2 octubre 2017 3 MIN de lectura



When Spain became a democracy in 1978, the new Constitution recognized and created the different regions (Comunidades Autónomas) that made up the country. The 1979 Catalan Statute of Autonomy set out the competences, level of autonomy and the relationship between the State and Catalonia.

In 2006, a renewed version of the Statute of Catalonia was approved by Parliament with the support both of the Catalan Parliament and of the people of Catalonia, who endorsed the law through a referendum (73% voted in favour with a participation of 48,85%). In 2010 this Statute took a step backwards as the Constitutional Court cut back some of the prerogatives awarded by the text and this moment is seen by many as the point in time when disaffection towards Spain and a desire of independence began to take shape.

In 2014, the Catalan government called on a first consultation for the independence of Catalonia.

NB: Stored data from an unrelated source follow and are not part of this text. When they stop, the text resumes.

Calculated properties

1. TiBr2I2 (Cmmm), +1.8% shear, axes [001] and [100]: SCAN (remark: doubtful) average electron effective mass 0.62 m0
2. C10H3Br2Cl2IN2 (P1), at 2 GPa: PBEsol+D3(BJ) (remark: doubtful) average electron effective mass 2.81 m0
3. TlSbF4 (C2): r²SCAN (remark: doubtful: two programs disagree under PBEsol) average electron effective mass 0.95 m0
4. Ag2AlNaCl6 (R3), at 6 GPa: GGA-PBEsol average electron effective mass 0.34 m0
5. germanium diselenide (GeSe2) (I-42d), +2.4% biaxial strain in (001), no Poisson relaxation: GGA-PBEsol average electron effective mass 0.65 m0
6. InPO (C2/m): LDA average electron effective mass 0.22 m0
7. AuCuK2C4 (P4/mmm): r²SCAN average electron effective mass 0.46 m0
8. Zr2SnSrO6 (R3), at 8 GPa: GGA-PBEsol average electron effective mass 0.70 m0
9. TaAg2LiSe4 (I-4), uniaxially strained by -4.5% along [100]: GLLB-SC (remark: doubtful) average electron effective mass 0.68 m0
10. SnGe3O8 (C2/m), +2% uniaxial strain along [100], other dimensions held: r²SCAN average electron effective mass 0.23 m0
11. VTiO4 (C2/m): r²SCAN (remark: doubtful) average electron effective mass 3.98 m0
12. SnHfPb2O6 (P4/mmm): MGGAC average electron effective mass 0.29 m0
13. Ca2SOCl2 (C2): HSE12s average electron effective mass 0.71 m0
14. ordered Hf0.75Ti0.25O2 (R-3m), at 8 GPa: GGA-PBEsol average electron effective mass 2.13 m0
15. O1-nickel dioxide: rVV10 (remark: doubtful: it relaxed to a cell whose proportions differ from the given one's by over 8%) average electron effective mass 0.74 m0
16. InLaOSe2 (P4/nmm): r²SCAN average electron effective mass 1.11 m0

Computed values

| Formula | Space group | Case | Method | IP [eV] |
|---|---|---|---|---|
| Pd2Ga2O7 | C2/m | (20-1) surface | r2SCAN | 6.2 |
| Al2Mg2O5 (0001) | #164 | - | r2SCAN | 5.2 |
| Ba4O12Sb2ScSn (0001) | #166 | - | PBEsol | 5.0 |
| AlFe2LiO8Rh2 (100) | #96 | - | r2SCAN+U | 5.1 |
| LaOS (100) | #64 | - | r2SCAN | 5.5 |
| Ga2In2Te9Tl2 (110) | #81 | - | r2SCAN | 5.0 |
| calcite-type BO3Sc (10-14) | - | - | r2SCAN+rVV10 | 7.1 |
| NiO6V2 (110) | #15 | - | r2SCAN+U | 8.6 |
| K2Na2ZnAs2 | R-3m | (10-11) surface | r2SCAN+rVV10 | 2.4 |
| Ba2BrSb (100) | #227 | - | r2SCAN+rVV10 | 3.4 |
| MgNiO2 (110) | #123 | - | r2SCAN+U | 5.1 |
| CaWO4 | C2/m | (110) surface | r2SCAN | 6.9 |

DFT results

compound, space group, system, experiment, functional, remark, result
rock-salt KBr, Fm-3m, -, a = 6.59 Å (298 K), vdW-DF-cx, -, unit-cell edge length a 6.601 Å
Th3N4, "R-3m, No. 166", -, volume 16.94 Å³/atom (diffraction), optB86b-vdW, -, volume 16.8 Å³/atom
alpha-PbAlO(BO3), -, -, -, PBE, -, aggregate shear modulus 43.4 GPa; tensile modulus (isotropic) 108 GPa; isotropic Poisson's ratio 0.246; elastic stiffness c11 68.1 GPa; elastic stiffness c12 30.9 GPa; elastic stiffness c13 70.3 GPa
Pr2Te4O11, C2/c, -, -, r2SCANh, -, E_f -1.94 eV per atom
inverse spinel CuFe2O4, "Imma, No. 74", -, "CuFe2O4 (phase not stated): formation enthalpy -230.69 kcal/mol (single crystal, 298 K)", PBE+D3, D3 may have made this false, E_f -1.07 eV per atom
Mg7Si4O14(OH)2, "C2, No. 5", -, -, rev-vdW-DF2, -, E_f -2.75 eV per atom
rutile TiO2, -, -, "electronic permittivity 7 (rutile, single crystal, direction not clearly stated)", HSEsol, -, ε∞ 6.05
calomel (HgCl), -, structure from r2SCAN with the rVV10 vdW correction, band gap 3.5 eV, "G0W0 from r2SCAN, plus r2SCAN's shift by spin-orbit coupling", -, computed E_gap 4.00 eV
Ce2O3, "P-3m1, No. 164", -, "formation enthalpy -435 kcal/mol (298 K, combustion calorimetry)", revPBE, -, E_f -3.14 eV per atom
chalcopyrite CuGaSe2, "I-42d, No. 122", -, formation enthalpy -316.6 kJ/mol, vdW-DF3-opt2, -, E_f -0.45 eV per atom
alpha-Mg3Bi2, "P-3m1, No. 164", -, bulk modulus 38.4 GPa (resonant ultrasound spectroscopy), PBE, -, bulk modulus B 36 GPa
rock-salt SrO, "Fm-3m, No. 225", -, zone-centre TO phonon 231 cm⁻¹, MS2, -, νTO(Γ) 224 cm⁻¹
chalcopyrite ZnSnAs2, -, -, -, BEEF-vdW, -, bulk modulus B 50 GPa
TlTaS3, "Pnma, No. 62", -, "a = 9.228, b = 3.503, c = 14.209 Å (diffraction, on the paper's own axes)", HSE06, -, unit-cell edge length a 9.435 Å; b 3.510 Å; c-axis lattice parameter 14.582 Å
columbite CoNb2O6, -, -, -, PBE, -, magnetic moment per atom 0.33 Bohr magnetons per atom
defect stannite HgIn2Te4, -, -, -, HSEsol, -, E_f -0.40 eV per atom
Bi3FeMo2O12, "C2/c, No. 15", -, -, LDA, -, local spin moment on Fe 3.46 μ_B
Al, -, -, "C44 28 GPa (fcc, single crystal, 300 K, literature measurements)", PBE, -, elastic stiffness c33 113 GPa; elastic stiffness c44 33.0 GPa; elastic stiffness c66 33.0 GPa
demicheleite-(Br) (BiSBr), Pnma, -, "BiSBr (Pnma): smallest direct gap 2.03 eV (film, photothermal deflection spectroscopy)", r2SCAN0, -, computed direct band gap 3.74 eV
BaZnP2O7, P-1, -, volume 13.01 Å³/atom (diffraction), PBE0, -, volume 13.4 Å³/atom
Ba2TbNbO6, "I4/m, No. 87", -, -, revPBE+D3, -, ε∞ 4.82
KTP-type RbTiO(PO4), -, -, -, HSE06+D3, -, elastic stiffness c33 181 GPa; elastic stiffness c44 59.1 GPa; elastic stiffness c66 49.8 GPa
Pd3P2S8, "P-3m1, No. 164", structure from r2SCAN with the rVV10 vdW correction, band gap 2.2 eV, HSE06, -, computed E_gap 2.60 eV
hcp Tc, "P6_3/mmc, No. 194", -, "longitudinal speed of sound 6220 m/s (hcp, polycrystal, 298 K), transverse speed of sound 3270 m/s (hcp, polycrystal, 298 K), Debye temperature 411 K (A3)", rev-vdW-DF2, -, P-wave velocity 6.63 km/s; transverse elastic wave velocity 3.54 km/s; TD 485 K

| crystal | symmetry | case | functional | remark | result | measured |
|---|---|---|---|---|---|---|
| cubic CdF2 | - | - | PBEsol | - | theoretical smallest direct gap 3.375 eV | smallest direct gap = 8.7 eV |
| Hg4Pb2S3Se3 | P1, triclinic | +3% (001) biaxial strain, out-of-plane dimension fixed | evGW0@r²SCAN | - | theoretical smallest direct gap 2.110 eV | - |
| AlInO8W2 | P-3m1, trigonal | - | HSE12s | - | theoretical band gap 5.26 eV | - |
| CdPt2Sc | I-4m2, tetragonal | - | PBEsol | - | bulk modulus 165 GPa | - |
| BaPdF6 | Fm-3m | - | SevenNet-0 (machine-learned potential) | - | elastic constant C11 46.88 GPa; elastic constant C12 12.44 GPa; elastic constant C44 -4.54 GPa | - |
| AuCdGaLa | F-43m, cubic | - | SCAN | doubtful | mean Fermi velocity 9.076 10⁵ m/s | - |
| Cl4GaSeTa | C2, monoclinic | [100] axis strained uniaxially by -2% | rVV10 | - | volume 26.7 Å³ per atom | - |
| CoCuNiSn2 | P3m1, trigonal | - | r²SCAN | - | formation energy 0.01 eV per atom | - |
| As3Cu4Mg4P | I4mm, tetragonal | - | LDA | - | density of states within about 0.4 eV of the Fermi level 0.079 states/eV per atom | - |
| damiaoite (In2Pt) | - | biaxial ε_∥ = -2.4%, (111) plane | HSE06 | without LO-TO splitting | highest zone-center phonon frequency 149 cm⁻¹ | - |
| AsGa4P3 | P3m1, trigonal | biaxial ε_∥ = -0.5%, (11-20) plane | r²SCAN | - | energy relative to the unstrained cell 0.614 meV/atom; mean in-plane stress, positive in tension -0.950 GPa | - |
| TaIrTiAl | F-43m | - | r²SCAN | not the ground state; without LO-TO splitting | highest zone-center phonon frequency 318 cm⁻¹ | - |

Simulation summary

Calculations on the MgYZn(10-10) surface (P-62m) (d_slab = 19.3 Å) with BLYP yield a density of states within about 0.2 eV of the Fermi level of 0.983 states/eV per atom.
With PBEsol, we obtain for a neutral vacancy on the Mn sublattice (V_{Mn}) (next to 8 Ti) in Ti2NbMn3 (P4/mmm) (24-atom cell, chemical potentials of the pure elements) a formation energy of 2.1 eV.
Calculations on a Ta dopant on a Nb site (Ta_{Nb}) (site 2 of 2) in Zr3Nb2MoN6 (P3m1) (on 1 of 8 sublattice sites) with PBEsol yield a density of states within about 0.4 eV of the Fermi level of 0.397 states/eV per atom.
Calculations on Cd4ZnSTeSe3 (C2) with PET-MAD-S 1.6 (machine-learned potential) yield a shear modulus (Hill average) of 17.31 GPa, a Young's modulus (Hill average) of 46.52 GPa, a highest zone-centre vibration of the computed cell of 270.4 cm⁻¹, an energy of mixing from Cd4ZnSTe4 and Cd4ZnSSe4 in the Imm2 structure of 5.826 meV/atom, a Poisson's ratio (Hill average) of 0.343 and a longitudinal speed of sound in a polycrystal of 3.663 km/s.
With PET-OMAD-S (machine-learned potential), we obtain for TiTaW4 (Cmmm) a volume of 16 Å³ per atom.
With PET-OMat-S (machine-learned potential), we obtain for a neutral Mn vacancy (site 2 of 2) in YMn2Si (R3m) (32-atom cell, from the pure elements) a formation energy of 1.9 eV.
Calculations on a neutral N vacancy (site 2 of 2) in Ti8CN4 (R-3m) (26-atom cell, from the pure elements) with r2SCAN yield a formation energy of 4.7 eV.
Calculations on the V3Mo(0 1 0) surface (Cmcm) (d_slab = 4.2 Å) with EV93 yield a density of states within about 0.2 eV of the Fermi level of 1.646 states/eV per atom.
With r²SCAN+D3(BJ)-ATM, we obtain for the Ba3Sr2In4(10-11) surface (P-3m1) (d_slab = 18.4 Å) a work function of 2.3 eV.
Calculations on Sn substituting for Bi in Pt5GaBi (P4/mmm) (1 in 4) with PET-OMat-S (machine-learned potential) yield a substitution energy of -0.9 eV.
With r2SCAN, we obtain for the Ga5P4Sb(1 0 0) surface (I-4) (d_slab = 8.8 Å) an ionization potential of 4.9 eV.
Calculations on the ScZnIn(11-20) surface (P63mc) (d_slab = 6.7 Å) with r2SCAN yield a work function of 4.3 eV.
Calculations on a Gd dopant on a Ba site (Gd_{Ba}) in BaCu3O4 (Cmmm) (on 1 of 4 sublattice sites) with r2SCAN (remark: doubtful) yield a net spin moment of the cell of 11.09 μB.
With PBEsol, we obtain for BaCaRu2O8 (R-3) a calculated widest gap near the Fermi level of 0.465 eV and a calculated gap between filled and empty levels of 0.465 eV.
With HSE06, we obtain for the (11-20) surface of RaCd2P2 (P-3m1) (6.6 Å film) an electron affinity of 3.0 eV.
With MACE-MPA-0 (machine-learned potential), we obtain for the orthorhombic perovskite bismuth indate(1 0 0) surface (Pna21) (d_slab = 11.9 Å) a surface energy of 0.7 J/m².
We ran HSEsol on TaHfW2 [Fm-3m] (same cell size and shape as TaNbW2) and found that its electronic DOS in a window of about ±0.2 eV centered on the Fermi energy is 0.850 states/eV per atom and its Fermi velocity averaged over the Fermi surface is 7.322 10⁵ m/s.

We ran MN15-L on NbNi2 [Fd-3m] (biaxial ε_∥ = +0.8%, (001) plane) and found that its electronic DOS in a window of about ±0.2 eV centered on the Fermi energy is 1.714 states/eV per atom.

When Hf6VSb2 [P-62m] is calculated with SCAN+rVV10, the electronic DOS in a window of about ±0.2 eV centered on the Fermi energy is 0.757 states/eV per atom.

We ran GGA-PBEsol on CrIr [P4/mmm] (on the lattice of VIr) and found that its electronic DOS in a window of about ±0.2 eV centered on the Fermi energy is 1.049 states/eV per atom, its Fermi velocity averaged over the Fermi surface is 3.777 10⁵ m/s, its Voigt–Reuss–Hill shear modulus is 170.4 GPa, its Hill Young's modulus E_H is 418.1 GPa, its elastic stiffness coefficient c11 is 527.9 GPa and its elastic stiffness coefficient c12 is 61.42 GPa.

We ran r²SCAN on MoNi5 [Cmmm] and found that its electronic DOS in a window of about ±0.2 eV centered on the Fermi energy is 0.854 states/eV per atom.

When CuInSn2O6 [R3] (+2% axial strain in the [11-20] direction) is calculated with MS2 (remark: doubtful: the average over energy may be far from the value at the Fermi level itself, and can even change the other way), the electronic DOS in a window of about ±0.2 eV centered on the Fermi energy is 0.537 states/eV per atom.

When Pt2In [P63/mmc] (P = 15 GPa) is calculated with GGA-PBEsol, the electronic DOS in a window of about ±0.2 eV centered on the Fermi energy is 0.285 states/eV per atom.

We ran HSE on TiMo6 [Fmmm] and found that its electronic DOS in a window of about ±0.2 eV centered on the Fermi energy is 0.597 states/eV per atom.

Computed values

Q: What does DFT-HSE06 give for CaMg3F8 (Pm-3m) (remark: doubtful: the cell and its end members may not have kept one structure)?
A: The CaF2–MgF2 mixing energy (Fm-3m endmembers as reference) is 44.64 meV/atom.

Task: estimate the MS-PBEl result for Mn-site Fe (Fe_Mn) in ZrTi3Mn2 (P4/mmm) (1 in 8) (remark: doubtful: it includes the strain energy of another functional's geometry).
Answer: substitution energy E_sub -0.42 eV

Q: What does BEEF-vdW give for GeCr2VSeS5 (P1) (remark: doubtful: it includes the strain energy of another functional's geometry)?
A: The GeCr2VSe6–GeCr2VS6 mixing energy (R3 endmembers as reference) is 9.735 meV/atom.

Q: What does DFT-HSE06 give for MgZnAgF5 (Cmc21)?
A: The theoretical VBM–CBM gap is 3.89 eV.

Computed values

At the DFT-PBEsol level, KNaMg2Ge4O10F2 [C2/m, monoclinic] (with the lattice vectors of KNaMg2Si4O10F2) (remark: without LO-TO splitting) shows a top optical phonon of 911 cm⁻¹.
At the MACE-MPA-0 (machine-learned potential) level, Fe3CoPd2 [P4/mmm] (remark: without LO-TO splitting) shows a top optical phonon of 227 cm⁻¹.
At the DFT (LDA) level, GaBrI2 [C2/m] (at 3 GPa) (remark: without LO-TO splitting) shows a top optical phonon of 291 cm⁻¹.
At the DFT (LDA) level, alpha-GeSe [Pnma, orthorhombic] (uniaxial strain ε = -0.5% along [010]) (remark: without LO-TO splitting) shows a top optical phonon of 219 cm⁻¹. As measured, unstrained GeSe (gamma, hexagonal layered, P63mc) has a highest zone-centre phonon of 269 cm⁻¹ (Raman spectroscopy).
According to SevenNet-l3i5 (machine-learned potential), La3LuLi4O4 [I4mm, tetragonal] (remark: doubtful: it relaxed to a cell whose proportions differ from the given one's by over 8%; without LO-TO splitting) has a top optical phonon of 576 cm⁻¹.
According to DFT (r2SCAN), Cd3Zn2STe4 [Cm, monoclinic] (-1.2% (010) biaxial strain) (remark: without LO-TO splitting) has a top optical phonon of 290 cm⁻¹.
At the HISS level, Mg2YCo2 [I4/mmm] (remark: doubtful: it relaxed to a cell whose proportions differ from the given one's by over 8%; without LO-TO splitting) shows a top optical phonon of 319 cm⁻¹.
At the DFT-PBEsol level, Al2NP [Pmc21] (at 8 GPa) (remark: without LO-TO splitting) shows a top optical phonon of 720 cm⁻¹.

## TaNbAsP [Imm2], (010) surface, 5.1 Å film
r2SCAN results
remark: doubtful: it includes the strain energy of another functional's geometry
surface energy σ: 2.68 J/m2

## In2Sb6Se6TeS5, ultrathin sheet
PET-OMAD-S (machine-learned potential) results
mixing energy relative to isostructural InSb3Se3Te3 and InSb3Se3S3 sheets: 20.44 meV per atom

## Ta [Im-3m], (110) surface, 9.4 Å film
PBE results
vacuum work function: 4.76 eV
measured: work function 4.8 eV (single crystal, (110) face, linear temperature fit extrapolated to 0 K, thermionic emission)

## Ti2CTe2 [I4/mmm], Sb substituting for Te, 1 in 10
SevenNet-l3i5 (machine-learned potential) results
remark: doubtful: it includes the strain energy of another functional's geometry
ΔE_sub: 1.40 eV

## rhombohedral Pt3Se4S2 [R3, no. 146]
PBEsol results
remark: doubtful
DOS near EF (about ±0.4 eV): 0.207 states/eV per atom

## monoclinic ZrTaS4 [P2/m, no. 10], ultrathin sheet, 2 layers
PBE results
theoretical E_gap: 0.00 eV

## monoclinic InGa5Se6 [Cm, no. 8], ultrathin sheet, 1 layer
PET-OMat-S+D3(BJ) (machine-learned potential) results
cleavage energy Ecl: 0.30 J/m2

## monoclinic Pt2Ni2GeSi3 [Pm, no. 6], neutral Si vacancy (next to 4 Ni and 1 Pt), 32-atom cell, from the pure elements
r2SCAN results
remark: doubtful: it includes the strain energy of another functional's geometry
formation energy E_f: 1.12 eV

Calculated properties

compound; space group; system; functional; remark; result
Al2SnTe; I-42d; -; DFT-LDA; -; bulk modulus 48 GPa
K3SbTe3; #160; -; r²SCAN; without LO-TO splitting; top optical phonon 170 cm-1
AgBO2; I-42d; -; MACE-MPA-0 (machine-learned potential); -; volume 9.5 Å³/atom
double perovskite Ba2MgTeO6; -; -; OFR2; doubtful; hole mass (harmonic mean over directions) 1.209 m_e
Zn7S2Se2Te3; #160; -; GGA-PBEsol; -; elastic Debye temperature 261.8 K
TiW5Si4; P4/mmm; -; r²SCAN; -; energy of formation 0.11 eV/atom
Ti2Mo; #123; -; GGA-PBEsol; -; volume 15.8 Å³/atom
Ca2La2Ir3RuSn4; Fmm2; -; r2SCAN+rVV10+SOC; -; energy of formation -0.63 eV/atom
Sn3Ge11; #160; -; GGA-PBEsol; -; elastic Debye temperature 290.4 K
SrCaOTe; #186; -; HSE; without LO-TO splitting; top optical phonon 563 cm-1
ReCoB2; #38; -; MACE-MPA-0 (machine-learned potential); -; volume 9.0 Å³/atom
HfZrMoZn; #99; -; DFT-LDA; -; energy of formation -0.20 eV/atom
MgNbPt2; #123; -; PET-OMat-S (machine-learned potential); without LO-TO splitting; top optical phonon 298 cm-1
ordered Sc0.5Al0.5N; #8; cell parameters taken from ScGaN2; HSE; -; calculated band gap 3.81 eV
Ca2AgAlS4; I-42m; -; v2-sregTM; -; hole mass (harmonic mean over directions) 1.853 m_e
ordered Sc2In0.5Al0.5; #187; -; GGA-PBEsol; -; "resistivity times mean free path, ρλ (in the basal plane) 18.96 10⁻¹⁶ Ω m²; resistivity times mean free path, ρλ (along c) 8.536 10⁻¹⁶ Ω m²; Poisson's ratio (Hill average) 0.246; longitudinal speed of sound in a polycrystal 5.681 km/s; transverse speed of sound in a polycrystal 3.296 km/s; elastic Debye temperature 391.6 K"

Simulation summary

1. WMoSe3Te, sheet, -1.5% uniaxial strain along a shortest lattice vector: HSE06@PBE calculated minimum direct energy gap 1.882 eV
2. Mg2Pb2SeTe3 [Fmm2]: PET-OMAD-S (machine-learned potential) ΔEf -0.50 eV per atom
Computed values

formula & symmetry & method & remark & excess enthalpy over a mechanical mixture of R3 CdZnSn$_2$O$_6$ and R3 CdMgSn$_2$O$_6$ [meV/atom] \\
\hline
Sn$_4$ZnMgCd$_2$O$_{12}$ & R3, no. 146 & PBE+D3(BJ) & doubtful: the cell and its end members may not have kept one structure & 0.357 \\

Calculated properties

| crystal | space group | case | measured | method | result |
|---|---|---|---|---|---|
| kotulskite (PdTe) | P6_3/mmc | - | - | DFT-r2SCAN | density of states within about 0.2 eV of the Fermi level 0.471 states/eV per atom; mean Fermi velocity 5.934 10⁵ m/s; Drude plasma energy (along c) 6.558 eV; resistivity times mean free path, ρλ (mean over directions) 10.55 10⁻¹⁶ Ω m²; resistivity times mean free path, ρλ (in the basal plane) 13.32 10⁻¹⁶ Ω m²; resistivity times mean free path, ρλ (along c) 7.446 10⁻¹⁶ Ω m² |
| AuAg | P4/mmm | - | - | DFT-PBEsol | density of states within about 0.2 eV of the Fermi level 0.231 states/eV per atom; mean Fermi velocity 12.00 10⁵ m/s; shear modulus (Hill average) 35.43 GPa; Young's modulus (Hill average) 98.45 GPa; Poisson's ratio (Hill average) 0.389; longitudinal speed of sound in a polycrystal 3.598 km/s |
| omega-Ti | - | external pressure of 4 GPa | Ti (P63/mmc) at ambient pressure: plasma energy 2.52 eV (Drude fit by eye to infrared optical constants) | DFT-PBEsol | density of states within about 0.2 eV of the Fermi level 0.945 states/eV per atom; mean Fermi velocity 2.404 10⁵ m/s; Drude plasma energy (mean over directions) 3.490 eV; Drude plasma energy (in the basal plane) 3.478 eV; Drude plasma energy (along c) 3.516 eV; resistivity times mean free path, ρλ (mean over directions) 12.69 10⁻¹⁶ Ω m² |
| C15 TaV2 | Fd-3m | (001) in-plane biaxial strain of +3% | - | DFT (LDA) | density of states within about 0.2 eV of the Fermi level 1.145 states/eV per atom; energy relative to the unstrained cell 16.64 meV/atom; mean in-plane stress, positive in tension 6.747 GPa |
| Zr2InN MAX phase | - | - | - | DFT-PBE | density of states within about 0.2 eV of the Fermi level 0.417 states/eV per atom |
| L12 AuCu3 | Pm-3m | - | C11 190.7 GPa (fcc, single crystal, ordered), C12 135 GPa (L1_2, single crystal, 298 K), C44 66.3 GPa (single crystal); AuCu3 (fcc, Fm-3m): Young's modulus 114.74 GPa (polycrystal) | DFT-PBEsol | density of states within about 0.2 eV of the Fermi level 0.281 states/eV per atom; shear modulus (Hill average) 57.15 GPa; Young's modulus (Hill average) 154.6 GPa; elastic constant C11 219.7 GPa; elastic constant C12 152.8 GPa; elastic constant C44 81.83 GPa |
| bcc V | - | external pressure of 6 GPa | - | DFT-r2SCAN | density of states within about 0.2 eV of the Fermi level 1.669 states/eV per atom; mean Fermi velocity 4.170 10⁵ m/s |
| TiPd2Sn | Fm-3m | fixed TiNi2Sn cell | - | r²SCAN+rVV10 | density of states within about 0.2 eV of the Fermi level 0.519 states/eV per atom; mean Fermi velocity 3.916 10⁵ m/s |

Within r2SCAN meta-GGA, AcF3 [P63/mmc] is found to have an elastic shear modulus of 37 GPa and an elastic modulus of 100 GPa.
Within r²SCAN+U, MgNi7Si4O16 [#166] is found to have an elastic shear modulus of 112 GPa and an elastic modulus of 288 GPa.
LiCrF6 [#2] was studied in r²SCAN+U+rVV10, where its elastic shear modulus equals 13 GPa and its elastic modulus equals 32 GPa.
Within r2SCAN meta-GGA, La4Ni13Br [#166] is found to have an elastic shear modulus of 21 GPa and an elastic modulus of 56 GPa.
Within DFT (PBEsol), Sc2HfS4 [#65] is found to have an elastic shear modulus of 56 GPa and an elastic modulus of 136 GPa.
Within r2SCAN meta-GGA, Sr2TaO4 [#139] is found to have an elastic shear modulus of 67 GPa and an elastic modulus of 174 GPa.
Within r2SCAN meta-GGA, Y2MnSi4 [#38] is found to have an elastic shear modulus of 58 GPa and an elastic modulus of 141 GPa.
NiCuBe2 [#225] was studied in r2SCAN meta-GGA, where its elastic shear modulus equals 84 GPa and its elastic modulus equals 217 GPa.
AcB6 [P-6m2] was studied in r2SCAN meta-GGA, where its elastic shear modulus equals 65 GPa and its elastic modulus equals 165 GPa.
TiO2 [#14] was studied in r2SCAN meta-GGA, where its elastic shear modulus equals 104 GPa and its elastic modulus equals 270 GPa. When TiO2 (phase not stated) is measured, the Young's modulus is 290 GPa (ceramic). When TiO2 (rutile, P42/mnm) is measured, the shear modulus is 112.44 GPa (single crystal, 298 K, Hill average from single-crystal constants, ultrasonic pulse).
W9FeAl [#160] was studied in r2SCAN meta-GGA, where its elastic shear modulus equals 124 GPa and its elastic modulus equals 322 GPa.
Within r2SCAN meta-GGA, Ni3Be2 [#139] is found to have an elastic shear modulus of 114 GPa and an elastic modulus of 288 GPa.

ordered Cd0.5Hg0.5Se (No. 156), (11-20) plane strained biaxially by -4.5% by GGA-PBEsol -> unit-cell edge length a 4.249 Å, unit cell dimension c 6.744 Å, mass density 7.080 g/cc, nearest-neighbor distance averaged over all atoms 2.610 Å, d_min(Se–first shell) 2.606 Å, longest center-to-vertex distance in the Se coordination polyhedron 2.659 Å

The consultation contained two questions: would you like for Catalonia to be a State? If so, should it be an independent State? The results showed that 80.76% of voters wanted Catalonia to be an independent State; however, participation was only of 33% (approximately 2.3 million). The consultation came about thanks to the Catalan Consultation Act, a legal instrument that was later annulled by the Constitutional Court.

At the time, the region was governed by CDC, a centre-right political party with close ties to the Catalan bourgeoisie which after decades of absolute majority needed the support of the pro-independence, Republican left ERC, to stay in power.

Due to the inability to hold a referendum agreed with the Spanish Government, CDC and ERC agreed to call for early elections on September 2015, using the election as a way to prove the support for the independence. For that reason, CDC and ERC joined together in a common list called Junts Pel Sí, Together for the Yes.  The coalition list formed by the two pro-independence parties won the elections. The main issue of their electoral program was the promise to achieve independence in 18 months. Overall, the pro-independence parties (CDC, ERC and the anticapitalist CUP) accounted for the majority of the Catalan Parliament, with 72 seats of a total of 135.

Over the last 2 years there has been a constant struggle between the more moderate CDC (which has since changed its name to PdeCAT) and its coalition partner ERC; which, together with the CUP, have made their support to pass the yearly budgets conditional upon the celebration of the referendum and the approval of certain controversial reforms.